# Exercise goal
Write out the line that contains "According to DFT-r2SCAN, Ni4Au3", then every following line to the end of the records below, with no other lines and no changes.

# Material supplied
Simulation summary

Ba2MgBi2 [Cmc21] | DFT-r2SCAN | computed widest gap near the Fermi level: 0.845 eV | computed gap between filled and empty levels: 0.845 eV
rhombohedral FrKCl₂ [R3̄m] | DFT-HSE06 | computed widest gap near the Fermi level: 5.775 eV | computed gap between filled and empty levels: 5.775 eV
La2GeI2 [R-3m] | vdW-DF | computed widest gap near the Fermi level: 0.453 eV | computed gap between filled and empty levels: 0.453 eV
orthorhombic Ag₂CdSnS₂Se₂ [Fmm2], Zn at the Ag position, Zn doping level: 25% | vdW-DF2 | computed widest gap near the Fermi level: 0.589 eV | computed gap between filled and empty levels: 0.000 eV
triclinic TlCuTiTe₃ [P1̄], neutral Te-on-Ti antisite defect, supercell of 36 atoms | DFT-HSE06 | computed widest gap near the Fermi level: 0.588 eV | computed gap between filled and empty levels: 0.588 eV
orthorhombic Li₂MgI₄ [Cmmm], neutral missing I atom (5-fold site), supercell of 42 atoms | HSE12s | computed widest gap near the Fermi level: 2.918 eV | computed gap between filled and empty levels: 1.070 eV | net spin moment of the cell: 1 μB | largest spin moment on one atom: 0.091 μB
Ti2HgCl4 [C2/m], Br substituting for Cl (site 2 of 2), 12.5% Br | HSEsol (remark: doubtful: the cells may differ in a second way, such as a distortion that only some of them made, so their differences needn't come from the stated change) | computed widest gap near the Fermi level: 0.835 eV | computed gap between filled and empty levels: 0.835 eV
monoclinic MgZn₃S₂Se₂ [Pm], neutral missing S atom (next to 4 Zn), supercell of 32 atoms | DFT-r2SCAN | computed widest gap near the Fermi level: 2.443 eV | computed gap between filled and empty levels: 2.443 eV
triclinic Ag₄Hg₂Sn₂S₅ClSe₂ [P1], pair in the middle configuration | vdW-DF2 | computed widest gap near the Fermi level: 0.279 eV | computed gap between filled and empty levels: 0.279 eV
orthorhombic Ca₂MgO₃ [Immm], P at the O position (site 2 of 2), 1 of 15 replaced | DFT-HSE06 | computed widest gap near the Fermi level: 2.389 eV | computed gap between filled and empty levels: 1.554 eV | net spin moment of the cell: 1 μB | largest spin moment on one atom: 0.421 μB
hexagonal W₃MoSe₄Te₄ [P6̄m2] | r²SCAN+rVV10 | computed widest gap near the Fermi level: 0.562 eV | computed gap between filled and empty levels: 0.562 eV
K2NiF4-type C2S, H at the O position (next to 2 Si), 1 of 20 replaced | PBE0 | computed widest gap near the Fermi level: 4.863 eV | computed gap between filled and empty levels: 1.823 eV | net spin moment of the cell: 1 μB | largest spin moment on one atom: 0.106 μB
monoclinic Hf₂Zr₂S₃Se₅ [Pm], In at the Zr position (next to 1 S and 5 Se), 1 of 4 replaced | rVV10 | computed widest gap near the Fermi level: 0.317 eV | computed gap between filled and empty levels: 0.000 eV
rhombohedral K₃CuC₄N₄ [R3c], neutral N-on-C antisite defect (3-fold site), supercell of 24 atoms | DFT-HSE06 | computed widest gap near the Fermi level: 2.911 eV | computed gap between filled and empty levels: 2.170 eV | net spin moment of the cell: 1 μB | largest spin moment on one atom: 0.195 μB
tetragonal Sn₂Si₃ [I4̄m2] | DFT-HSE06 | computed widest gap near the Fermi level: 0.665 eV | computed gap between filled and empty levels: 0.665 eV
spinel ZnGa2O4 [Fd-3m], Cd substituting for Zn, 1 in 8 | DFT-r2SCAN | computed widest gap near the Fermi level: 3.091 eV | computed gap between filled and empty levels: 3.091 eV
tetragonal Cs₃CdH₅ [I4/mcm] | DFT-HSE06 | computed widest gap near the Fermi level: 3.655 eV | computed gap between filled and empty levels: 3.655 eV
monoclinic Cd₂Hg₈S₅Se₅ [Cm], Al at the Hg position (site 8 of 8), 1 of 16 replaced | DFT-HSE06 | computed widest gap near the Fermi level: 0.350 eV | computed gap between filled and empty levels: 0.000 eV
Sc3PdAg3O8 [C2/m], Cd substituting for Ag (site 2 of 2), 1 in 6 | DFT-HSE06 (remark: doubtful: the cells may differ in a second way, such as a distortion that only some of them made, so their differences needn't come from the stated change) | computed widest gap near the Fermi level: 1.285 eV
rhombohedral MgSc₂GeO₆ [R3], neutral O self-interstitial, supercell of 40 atoms | DFT-r2SCAN | computed widest gap near the Fermi level: 4.821 eV | computed gap between filled and empty levels: 4.821 eV
orthorhombic WMoS₄ [Amm2] | HSE06+D3(BJ) | computed widest gap near the Fermi level: 1.528 eV | computed gap between filled and empty levels: 1.528 eV [observed: WMoS4 (alloy, P63/mmc): band gap = 1.4 eV (photoluminescence at ambient conditions)]
MgBeSn2As4 [I-4], Ag substituting for Mg, 1 in 4 | DFT-HSE06 | computed widest gap near the Fermi level: 0.823 eV | computed gap between filled and empty levels: 0.000 eV
monoclinic Ga₈TeSe₅S₂ [Pm], neutral Te self-interstitial, supercell of 32 atoms | HSE06+D3(BJ) | computed widest gap near the Fermi level: 1.288 eV | computed gap between filled and empty levels: 1.288 eV
Cs4HClBr2 [P2/m], neutral Br-on-Cl antisite, 32-atom cell | DFT (LDA) | computed widest gap near the Fermi level: 3.021 eV | computed gap between filled and empty levels: 3.021 eV
monoclinic Ga2S3 [Cc] | HISS | computed widest gap near the Fermi level: 3.491 eV | computed gap between filled and empty levels: 3.491 eV [observed: band gap = 3.2 eV]
monoclinic Ga₇AlP₈ [Pm] | DFT-HSE06 | computed widest gap near the Fermi level: 2.213 eV | computed gap between filled and empty levels: 2.213 eV
monoclinic Pb₇S₃Se₃Te [Cm], neutral missing Se atom (site 2 of 3), supercell of 42 atoms | DFT-PBEsol | computed widest gap near the Fermi level: 0.203 eV
triclinic SeS₂ (selenium disulphide) [P1] | evGW@r²SCAN | computed widest gap near the Fermi level: 3.279 eV | computed gap between filled and empty levels: 3.279 eV
monoclinic NaZnSO₄F [C2/c] | HISS | computed widest gap near the Fermi level: 7.907 eV | computed gap between filled and empty levels: 7.907 eV
ferroelectric LiTaO3 [R3c] | DD-RSH-CAM | computed widest gap near the Fermi level: 6.466 eV | computed gap between filled and empty levels: 6.466 eV [observed: band gap = 4.6 eV]
rutile germanium oxide | optB88-vdW | computed widest gap near the Fermi level: 1.406 eV | computed gap between filled and empty levels: 1.406 eV [observed: band gap = 4.68 eV (rutile)]
triclinic GeSi₁₃ [P1], neutral Ge-on-Si antisite defect (site 7 of 7), supercell of 42 atoms | DFT-r2SCAN | computed widest gap near the Fermi level: 0.745 eV | computed gap between filled and empty levels: 0.745 eV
First-principles data

dolomite-type CaB$_{2}$SnO$_{6}$ | MACE-MPA-0 (machine-learned potential) | energy of formation: -2.58 eV per atom
ZrIr$_{4}$Ag (No. 216) | DFT-PBE (remark: doubtful: it includes the strain energy of another functional's geometry) | energy of formation: -0.19 eV per atom
ordered Mg$_{0.4}$Zn$_{0.6}$O (No. 160) | DFT-PBE | energy of formation: -1.89 eV per atom
TaTi$_{2}$C$_{2}$Si (No. 156) | DFT-r2SCAN (remark: doubtful: it includes the strain energy of another functional's geometry) | energy of formation: -0.87 eV per atom
AuLiGa (No. 216) | DFT (LDA) | energy of formation: -0.30 eV per atom
HgS (No. 186) | PBE+D3 (remark: doubtful: it includes the strain energy of another functional's geometry) | energy of formation: -0.21 eV per atom [lab value: HgS (cinnabar, P3121): formation enthalpy -13.9 kcal/mol (red form)]
cotunnite-type BaH$_{2}$ | DFT-PBE (remark: doubtful: it includes the strain energy of another functional's geometry) | energy of formation: -0.49 eV per atom [lab value: formation enthalpy -40.8 kcal/mol (298 K)]
RuCo$_{2}$Ni (No. 123) | WC (remark: not the ground state; doubtful: it includes the strain energy of another functional's geometry) | energy of formation: 0.14 eV per atom
ordered Cd$_{0.25}$Zn$_{0.75}$O (No. 8) | DFT-r2SCAN (remark: doubtful: it includes the strain energy of another functional's geometry) | energy of formation: -1.50 eV per atom
Mn$_{3}$NiN (No. 221) | PET-OMat-S (machine-learned potential) | energy of formation: -0.22 eV per atom
TiTaVN$_{3}$ (No. 44) | DFT-PBEsol | energy of formation: -1.43 eV per atom
ordered Sb$_{2}$Se$_{0.5}$Te$_{2.5}$ (No. 166) | r2SCAN+rVV10 (remark: doubtful: it includes the strain energy of another functional's geometry) | energy of formation: -0.16 eV per atom
ordered Sn$_{0.2}$Si$_{0.8}$C (No. 119) | DFT (LDA) (remark: doubtful: it includes the strain energy of another functional's geometry) | energy of formation: 0.03 eV per atom
CoFePt$_{2}$Ni$_{4}$ (No. 47) | DFT (LDA) | energy of formation: -0.07 eV per atom
Ni$_{2}$CuAg (No. 216) | MACE-MPA-0 (machine-learned potential) | energy of formation: 0.25 eV per atom
BiTaO$_{4}$ (No. 31) | SevenNet-l3i5 (machine-learned potential) | energy of formation: -2.05 eV per atom
ordered PbS$_{0.5}$Se$_{0.5}$ (No. 166) | rSCAN | energy of formation: -0.69 eV per atom
TaMoSe$_{4}$ (No. 164) | PBE+D3(BJ) | energy of formation: -0.73 eV per atom
InAl$_{2}$B$_{2}$N$_{5}$ (No. 160) | DFT-r2SCAN | energy of formation: -0.68 eV per atom
Ge$_{2}$Bi$_{2}$STe$_{4}$ (No. 8) | SevenNet-l3i5 (machine-learned potential) | energy of formation: -0.13 eV per atom
ordered In$_{0.5}$Ga$_{0.5}$N (No. 115) | PET-OMAD-S (machine-learned potential) | energy of formation: -0.26 eV per atom
NbO$_{2}$ (No. 88) | DFT-PBEsol | energy of formation: -2.65 eV per atom [lab value: NbO2 (α, I41/a): formation enthalpy -796.22 kJ/mol, or -2.7507 eV/atom (298 K)]
TiBiRu2O6 (R3) | DFT-PBEsol (remark: doubtful: it includes the strain energy of another functional's geometry) | energy of formation: -1.46 eV per atom
LiLaVAs$_{2}$ (No. 47) | DFT (LDA) | energy of formation: -0.69 eV per atom
Ni$_{3}$Ag$_{3}$Sn$_{2}$ (No. 6) | LAK (remark: doubtful: it includes the strain energy of another functional's geometry) | energy of formation: 0.19 eV per atom
Ba$_{2}$CdHgS$_{4}$ (No. 31) | TPSS (remark: doubtful: it includes the strain energy of another functional's geometry) | energy of formation: -1.28 eV per atom
In$_{7}$P$_{5}$As$_{2}$ (No. 44), Imm2-type order, 29% pairs of dissimilar atoms | SCAN (remark: doubtful: it includes the strain energy of another functional's geometry) | energy of formation: -0.33 eV per atom
W3MoGeSi7 (I4mm) | PET-OMAD-S (machine-learned potential) | energy of formation: -0.42 eV per atom
In$_{2}$GaAlO$_{6}$ (No. 187) | WC | energy of formation: -2.09 eV per atom
Co$_{3}$GaSnS$_{2}$ (No. 166) | PET-OMat-S (machine-learned potential) | energy of formation: -0.37 eV per atom
TiInO$_{3}$ (No. 161) | DFT (LDA) (remark: doubtful: it includes the strain energy of another functional's geometry) | energy of formation: -2.54 eV per atom
SnI2 (R-3m) | rVV10 | energy of formation: -0.88 eV per atom [lab value: SnI2 (monoclinic, C2/m): formation enthalpy -144 kJ/mol]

Calculated properties

We ran r2SCAN on r2SCAN+rVV10 geometries on Mg_Al substitutional defect at the 180° DW on (21-30) in wz-AlN (IDB* kinked at intervals of 2½ cells, wall step carried by those kinks, +2% equibiaxial strain normal to P, charge -1, areal defect density on the wall of 1 per 82 Å²) (remark: not checked against measurements; uncorrected for its images' field, which can attract the wall) and found that its binding energy to the wall (positive if they attract) is 0.094 eV and its size of its energy difference between the two domains is 0.000 eV. When Gd in place of Hf paired with a vacancy of O at the 180° domain wall on (010) in polar orthorhombic (Pca21) HfO2 (with the tetragonal pattern reversed and the polar layers in register, which is locally Pbca, charge +1, defect at (0, 0, 0) and (0.25, -0.25, -0.25) of the non-polar parent's cell, 3-fold O site, one defect per 53 Å² of wall) is calculated with LDA on r2SCAN+rVV10 geometries (remark: not checked against measurements; the defect partly reverses its neighbours; the defect changes its form as the wall passes; a layer can be half reversed, so the wall's places are only nominal; the defect's form is only metastable; uncorrected for its images' field, which can attract the wall), the binding energy to the wall (positive if they attract) is -0.053 eV. We ran r2SCAN on r2SCAN+rVV10 geometries on substitutional lanthanum at the Zr site in the 180° polarization domain wall lying on (010) in Pca2_1 ZrO2 (same tetragonal distortion in both domains, no polar-layer offset, q = -1, defect at nonpolar parent coordinates (0, 0, 0), 54 Å² of DW per defect) (remark: not checked against measurements; the wall slides freely from some places; uncorrected for its images' field, which can attract the wall) and found that its binding energy to the wall (positive if they attract) is 0.205 eV. When substitutional hafnium at the Zr site in the 180° polarization domain wall lying on (100) in Pca2_1 ZrO2 (with the tetragonal pattern reversed and the polar layers in register, charge 0, defect at (0, 0, 0) of the non-polar parent's cell, one defect per 51 Å² of wall) is calculated with PBEsol on r2SCAN+rVV10 geometries (remark: not checked against measurements), the binding energy to the wall (positive if they attract) is 0.003 eV and the size of its energy difference between the two domains is 0.000 eV. We ran LDA on r2SCAN+rVV10 geometries on a vacant O site at the 180° domain wall lying in the (100) plane of the polar o-phase (Pca2₁) of Hf0.5Zr0.5O2 (unchanged tetragonal pattern, no offset of the polar layers, alternating (001) cation layers, defect of charge 0 at (0.25, 0.25, 0.25) in the nonpolar parent's unit cell, 4-coordinated O site, one defect per 51 Å² of domain wall) (remark: not checked against measurements; the fixed cell favours places midway through a step) and found that its binding energy to the wall (positive if they attract) is 0.009 eV. We ran r2SCAN on r2SCAN+rVV10 geometries on tin substituting for titanium at the 180-degree domain wall on (100) in tetragonal BaTiO3 (pseudomorphic to SrTiO3, q = 0, defect coordinates (0.5, 0.5, 0.5) referred to the non-polar parent structure, defect coverage of one per 65 Å² of wall) (remark: not checked against measurements; the defect partly reverses its neighbours) and found that its binding energy to the wall (positive if they attract) is 0.033 eV and its size of its energy difference between the two domains is 0.000 eV. When substitutional yttrium at the Hf site in the 180° polarization domain wall lying on (010) in Pca2_1 HfO2 (Pbca-like wall, tetragonal mode reversed, polar layers in registry, charge state -1, defect at (0, 0, 0) in the nonpolar parent cell, one defect per 53 Å² of wall) is calculated with HSE06 on r2SCAN+rVV10 geometries (remark: not checked against measurements; uncorrected for its images' field, which can attract the wall), the binding energy to the wall (positive if they attract) is 0.043 eV and the size of its energy difference between the two domains is 0.002 eV. When substitutional tantalum at the Hf site in the 180° polarization domain wall lying on (010) in Pca2_1 HfO2 (same tetragonal distortion in both domains, no polar-layer offset, q = +1, defect at nonpolar parent coordinates (0, 0, 0), 53 Å² of DW per defect) is calculated with r2SCAN+rVV10 (remark: not checked against measurements; uncorrected for its images' field, which can attract the wall), the binding energy to the wall (positive if they attract) is 0.209 eV and the size of its energy difference between the two domains is 0.001 eV.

At the PET-MAD-S 1.6 (machine-learned potential) level, Lu4CSeS (Imma) shows a lowest optical phonon at the zone centre (negative if imaginary) of 72.92 cm⁻¹.

According to DFT-PBEsol, AlNbO4 (P21212) (+1% biaxial strain in the (100) plane, other dimensions held) has a lowest optical phonon at the zone centre (negative if imaginary) of 124.2 cm⁻¹, a mean electronic relative permittivity of 5.533 and a long-wavelength refractive index (mean over directions) of 2.352.

At the PET-OMat-S (machine-learned potential) level, InN₈ScY₆ (P2/m, no. 10) shows a lowest optical phonon at the zone centre (negative if imaginary) of 89.85 cm⁻¹.

At the SevenNet-l3i5 (machine-learned potential) level, LiO₆RuY₂ (C2/m, no. 12) shows a lowest optical phonon at the zone centre (negative if imaginary) of -44.03 cm⁻¹.

According to PET-OMAD-S (machine-learned potential), GaB4AsSb4 (R3m) has a lowest optical phonon at the zone centre (negative if imaginary) of 51.19 cm⁻¹.

At the MACE-MPA-0 (machine-learned potential) level, C₂GaMn₄Zn (P6̄m2, no. 187) shows a lowest optical phonon at the zone centre (negative if imaginary) of 75.44 cm⁻¹.

According to PET-OMat-S (machine-learned potential), Fe₂SnZr (Fm3̄m, no. 225) has a lowest optical phonon at the zone centre (negative if imaginary) of 196.1 cm⁻¹.

At the SevenNet-0 (machine-learned potential) level, AgGaTe₄Zn₂ (I4̄2m, no. 121) shows a lowest optical phonon at the zone centre (negative if imaginary) of 39.59 cm⁻¹.

At the MACE-MPA-0 (machine-learned potential) level, CaO₃Zn₂ (I4̄m2, no. 119) shows a lowest optical phonon at the zone centre (negative if imaginary) of 111.4 cm⁻¹.

At the DFT-PBEsol level, LiPdPtZn (I4/mmm, no. 139) shows a lowest optical phonon at the zone centre (negative if imaginary) of 91.40 cm⁻¹.

At the DFT-HSE06 level, Au₂Lu (P6/mmm, no. 191) (+3.6% strain along [0001], no Poisson relaxation) shows a lowest optical phonon at the zone centre (negative if imaginary) of 43.05 cm⁻¹.

According to PET-MAD-S 1.6+D3(BJ) (machine-learned potential), AsCl₃ (R3̄, no. 148) has a lowest optical phonon at the zone centre (negative if imaginary) of 32.54 cm⁻¹.

At the PET-OMat-S (machine-learned potential) level, GaInSe₂Te₂Zn (C2, no. 5) shows a lowest optical phonon at the zone centre (negative if imaginary) of 54.34 cm⁻¹.

According to r²SCAN+D3(BJ), oxammite (C₂H₁₀N₂O₅) (external pressure of 2 GPa) has a lowest optical phonon at the zone centre (negative if imaginary) of 67.74 cm⁻¹.

According to DFT-HSE06, AsCdGePSn (P1, no. 1) has a lowest optical phonon at the zone centre (negative if imaginary) of 42.15 cm⁻¹.

According to PET-MAD-S 1.6 (machine-learned potential), Al₈Mo₃Ti (Pm, no. 6) has a lowest optical phonon at the zone centre (negative if imaginary) of 39.40 cm⁻¹.

According to SevenNet-0 (machine-learned potential), C₅OTi₆ (C2/m, no. 12) has a lowest optical phonon at the zone centre (negative if imaginary) of 154.9 cm⁻¹.

According to PET-OMat-S (machine-learned potential), Ag₂Au₈NbV (P4/mmm, no. 123) has a lowest optical phonon at the zone centre (negative if imaginary) of 18.46 cm⁻¹.

According to rev-vdW-DF2, Zr2GeAsTe2 (P-4m2) has a lowest optical phonon at the zone centre (negative if imaginary) of 95.96 cm⁻¹, a reflectance at 589 nm of 51.81 %, a refractive index at 589 nm of 4.147, an extinction coefficient at 589 nm of 2.817, a refractive index at 193 nm of 1.210 and an extinction coefficient at 193 nm of 2.387.

According to DFT-PBEsol, Mg3HgSSe3 (Pm) has a lowest optical phonon at the zone centre (negative if imaginary) of 27.14 cm⁻¹, an onset of strong absorption (10 per μm) of 2.434 eV, a reflectance at 589 nm of 22.36 %, a refractive index at 589 nm of 2.758, an extinction coefficient at 589 nm of 0.292 and a refractive index at 193 nm of 2.098.

According to DFT-PBEsol, BaFScSn (P4/nmm, no. 129) has a lowest optical phonon at the zone centre (negative if imaginary) of 55.85 cm⁻¹.

At the DFT-PBEsol level, CdSiAsN (I212121) shows a lowest optical phonon at the zone centre (negative if imaginary) of -44.94 cm⁻¹.

At the DFT-PBEsol level, Ge₂Ni₄Si₂Zr₃ (Immm, no. 71) shows a lowest optical phonon at the zone centre (negative if imaginary) of 102.0 cm⁻¹.

At the DFT (LDA) level, ordered In₀.₅Ga₀.₅As (P3m1, no. 156) shows a lowest optical phonon at the zone centre (negative if imaginary) of 45.31 cm⁻¹.

At the PET-MAD-S 1.6 (machine-learned potential) level, Ga₂N₄ScY (I4̄m2, no. 119) shows a lowest optical phonon at the zone centre (negative if imaginary) of -221.2 cm⁻¹.

At the DFT-PBEsol level, Cu₂O₆SnZn₃ (P31m, no. 157) shows a lowest optical phonon at the zone centre (negative if imaginary) of -35.44 cm⁻¹.

At the DFT-PBEsol level, Rb₃SbTe₄ (I4̄3m, no. 217) shows a lowest optical phonon at the zone centre (negative if imaginary) of 26.50 cm⁻¹.

According to MACE-MPA-0 (machine-learned potential), Au₃Co (I4/mmm, no. 139) (remark: not the ground state) has a lowest optical phonon at the zone centre (negative if imaginary) of 77.55 cm⁻¹.

According to PET-MAD-S 1.6 (machine-learned potential), HfTiZn4Al6 (I-42m) has a lowest optical phonon at the zone centre (negative if imaginary) of 80.90 cm⁻¹.

According to DFT-r2SCAN, Ag₂FeO₆Se₂ (R3̄m, no. 166) (remark: not the ground state) has a lowest optical phonon at the zone centre (negative if imaginary) of -79.47 cm⁻¹.

According to DFT-r2SCAN, Ni4Au3 (I4/mmm) (remark: doubtful) has a lowest optical phonon at the zone centre (negative if imaginary) of 46.74 cm⁻¹.

At the PET-OMAD-S (machine-learned potential) level, La₄SnTe₄ (C2/m, no. 12) shows a lowest optical phonon at the zone centre (negative if imaginary) of 40.54 cm⁻¹.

# Completed exercise
According to DFT-r2SCAN, Ni4Au3 (I4/mmm) (remark: doubtful) has a lowest optical phonon at the zone centre (negative if imaginary) of 46.74 cm⁻¹.

At the PET-OMAD-S (machine-learned potential) level, La₄SnTe₄ (C2/m, no. 12) shows a lowest optical phonon at the zone centre (negative if imaginary) of 40.54 cm⁻¹.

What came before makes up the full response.